Restoring Habitat Hydraulics With Constructed Riffles

Robert Newbury

David Bates

FSCI Consultants, Sechelt, British Columbia, Canada

Karilyn Long Alex

Okanagan First Nations Fisheries Department, Westbank, British Columbia, Canada

Riffles and rapids may be added to channels for a variety of purposes, including increasing hydraulic complexity, stabilizing mobile bed streams, increasing aquatic habitat, or restoring fish passage. To increase hydraulic complexity, there are several options for introducing locally varied hydraulic conditions through the creation of riffles, rapids, runs, and pools.

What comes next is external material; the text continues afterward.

* reaction Ru(acac)3(g) + 9/2 N2H4(g) → Ru(s) + 9 HCN(g) + 6 CO(g) + 15 H2(g), acac: acetylacetonate: rev-vdW-DF2 (remark: this method missed its lab check, putting depositions too far uphill) electronic reaction energy 19.81 eV, reaction free energy with each gas at 1 bar (200 °C) -1.02 eV, reaction free energy with each gas at 1 bar (300 °C) -4.47 eV, reaction free energy with each gas at 1 bar (400 °C) -7.95 eV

This involves increasing the frequency of transitions between several conditions of uniform, gradually varied and rapidly varied flow. To improve fish passage, riffles and rapids are normally designed as fish-passable hydraulic structures, often replacing traditional fixed drop structures or low dams in channelized streams. The provision of more diverse hydraulics and fish access may be a project objective, but the intricacies of specific aquatic habitat types are beyond commonly used one-dimensional open channel hydraulic equations. Consequently, reliance is placed on mimicking the hydraulics of preferred habitats surveyed in natural reference streams. The hydraulics observed in several preferred aquatic habitat types are broadly summarized, and a design method for riffles, runs, and pools with six project examples is presented.

Citation: Newbury, R., D. Bates, and K. L. Alex (2011), Restoring habitat hydraulics with constructed riffles, in Stream Restoration in Dynamic Fluvial Systems: Scientific Approaches, Analyses, and Tools, Geophys. Monogr. Ser., vol. 194, edited by A. Simon, S. J. Bennett and J. M. Castro, pp. 353–366, AGU, Washington, D. C., doi:10.1029/2010GM000978.